I stand and shake his hand. “Hi, Allan, welcome back.”

“You remembered me! That’s so cool!” He pulls open his backpack and pulls my book out. “I have to get an autograph! I finished the book and it was so amazing! I want to get an extra copy for my mom!”

These brief encounters at conventions make the whole thing worth it. Conventions are exhausting. It feels like three straight days of McDonalds’ rush hour in a row, working these. Constant smiles, handshakes, sales pitches, greetings, all while sitting in one hard back chair, grabbing food or bathroom breaks whenever possible. Most fans wander around a bit suspicious, browsing the merchandise but feeling like everyone is trying to get their money and attention (which in fact they are). Many are waiting to see their favorite writers, artists, or celebrities on various panels or for autographs. Some celebrities go from Con to Con, living off their fame. Lou Ferrigno charges 40 dollars per autograph, characters who were on the original Power Rangers or Star Trek, thirty years and forty pounds later, still find fans to greet.

But these brief encounters, like the one with Allan, make it all worth it, seeing someone enjoy the book I worked so hard on.

I look down the aisle at the other vendors. The man to my left draws beautiful sketches for 15 or 20 dollars each, commissioning specific pieces for those who pay him. The woman to my right has a table full of steampunk jewelry she has hand-crafted. The man across from me has his original art splayed over colorful T-shirts.
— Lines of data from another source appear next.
Calculated properties

r2SCAN meta-GGA predicts that Mg2AlSi2 (space group P-3m1) has a mean atomic volume of 19 Å^3/atom.
r2SCAN meta-GGA predicts that Sr4Ag2HgCd3V6O24 (space group C2/c) has a mean atomic volume of 14 Å^3/atom.
r2SCAN+rVV10 predicts that ScBr2Cl(100) surface (space group C2/m) has a specific surface energy of 0.1 J m-2.
Boltzmann equation in PET-OMat, on a structure that the potential relaxed and DFT didn't predicts that Ni3Ba4O9 (space group P321) (temperature: 300) has an average lattice thermal conductivity at 300 K from the Boltzmann transport equation with a machine-learned potential of 1.17 W/(m K), a phonon thermal conductivity in the direction of highest conductivity at 300 K from Boltzmann transport calculations with an ML potential of 1.64 W/(m K), a phonon thermal conductivity κph in the direction where it is lowest, from the Boltzmann equation with an ML potential at 300 K of 0.94 W/(m K), a highest-to-lowest directional ratio of lattice thermal conductivity κl at 300 K obtained by solving the BTE with a machine learning potential (MLP) of 1.74, an isotopically pure mean κL at 300 K (MLIP, BTE) of 1.18 W/(m K) and a mode-averaged relative phonon linewidth ⟨Γ/ω⟩ (MLFF + BTE, 300 K) of 7.58 %.
r2SCAN+rVV10 gives CsNaY3O2F9(221) surface (space group P1) a specific surface energy of 0.6 J m-2.
perturbation theory (r2SCAN) predicts that AlBa3N3 (space group P21/c) (temperature: 900, bands: hse06, carriers: holes, doping: 19) has a high-frequency dielectric constant used as input to AMSET of 7.1.
HSE06 hybrid DFT gives In4ZnHgIr2 (space group P42/m) a calculated minimum vertical gap between the valence and conduction bands of 0.83 eV, a ρ of 10.60 g/cc and a ΔE vs. competing phases of -46 meV atom⁻¹.
r2SCAN+rVV10 predicts that ScCsP2S6 (space group P312) has a rigidity modulus of 9 GPa and a Young's modulus (Y) of 25 GPa.
the Bethe-Salpeter equation for an X-ray absorption spectrum (on r2SCAN's bands) predicts that NF7C (space group R3m) has a X-ray absorption cross section at the first maximum of the nitrogen K edge from the Bethe–Salpeter equation of 25.7 Mb.
r2SCAN with independent particles and HSE06's gap, where absorption reaches 1 per μm predicts that MgGa(CN2)2(OH) (space group P1) (gap: HSE06, wavelength: 589, thickness: 500) (remark: by direct transitions alone, 0.41 eV above the indirect gap) has an E(α = 1 μm⁻¹) of 4.57 eV.
r2SCAN with the coupling to phonons predicts that Nb5P3 (space group I4/mcm) (spin-orbit: if heavy) has a Sommerfeld coefficient γ (r2SCAN, SOC-corrected where applicable) of 24.82 mJ/(mol K²).
perturbation theory (r2SCAN) predicts that AgTe4 (space group C2) (temperature: 600, bands: hse06, carriers: electrons, doping: 19) has a high-frequency dielectric constant used as input to AMSET of 26.1.
G₀W₀@r2SCAN predicts that SnCaSr2BaSeS4 (space group P1) (start: r²SCAN) has a minimum over k of Ec(k) − Ev(k) in r2SCAN-based G0W0 of 2.75 eV and a r2SCAN-based G0W0 direct–fundamental gap difference of 0.00 eV.
r2SCAN meta-GGA predicts that ThMgAsN (space group P3m1) has an E_form of -1.4 eV atom⁻¹.
r2SCAN meta-GGA gives CoRhGa6 (space group Cmmm) an incompressibility of 112 GPa.
DFT (PBEsol) predicts that CoMnP8 (space group C2/c) has a ρ of 4.19 g/cc, a ΔE vs. competing phases of 43 meV atom⁻¹ and an electronic DOS g(EF) of 0.03 per eV per atom.
r2SCAN meta-GGA gives MoBO3 (space group R-3c) a mean atomic volume of 10 Å^3/atom.
r2SCAN meta-GGA predicts that Pd3Se2 (space group R32) has a r2SCAN λ⟨ω²⟩ with spin-orbit correction where applied of 75 meV² and a r2SCAN logarithmically averaged phonon energy ħω_log, with the spin-orbit coupling correction if any of 14.4 meV.
HSE06 hybrid DFT gives ZnBeGe2As4 (space group I-42m) a calculated VBM–CBM gap of 0.5 eV.
r2SCAN meta-GGA predicts that Ra3Sc2IrO9 (space group P-3m1) has a rigidity modulus of 61 GPa and a Young's modulus (Y) of 156 GPa.
r2SCAN+rVV10 predicts that BiZn2Sb3 (space group P41) (remark: with spin-orbit coupling) has a ΔE vs. competing phases of 55 meV atom⁻¹.
r2SCAN meta-GGA gives Chevrel phase Mo6CaS8 a magnetic moment of 0.0 μB/atom.
Slack's formula on r2SCAN's elastic constants gives Nd2PdPtO5 (space group P41) a phonon thermal conductivity at T = 300 K (Slack model) of 2.0 W/(m K).
r2SCAN+rVV10 predicts that MoCrSe2S2 (space group P-6m2) has a magnetic moment of 0.0 μB/atom.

Allan rushes off, promising to bring his mom back later just as a woman with pink hair steps up to the table, dripping the ice cream she is eating on to one of my books. As I clean it up, I look up at the clock, realizing there are six hours left today. I sigh, a bit sleepy, just as a family (father, mother, and three kids) walk by, dressed as the characters from the Thundercats, the baby dressed as Snarf, and then I’m grinning again.

I love comic book nerds, and I fit right in.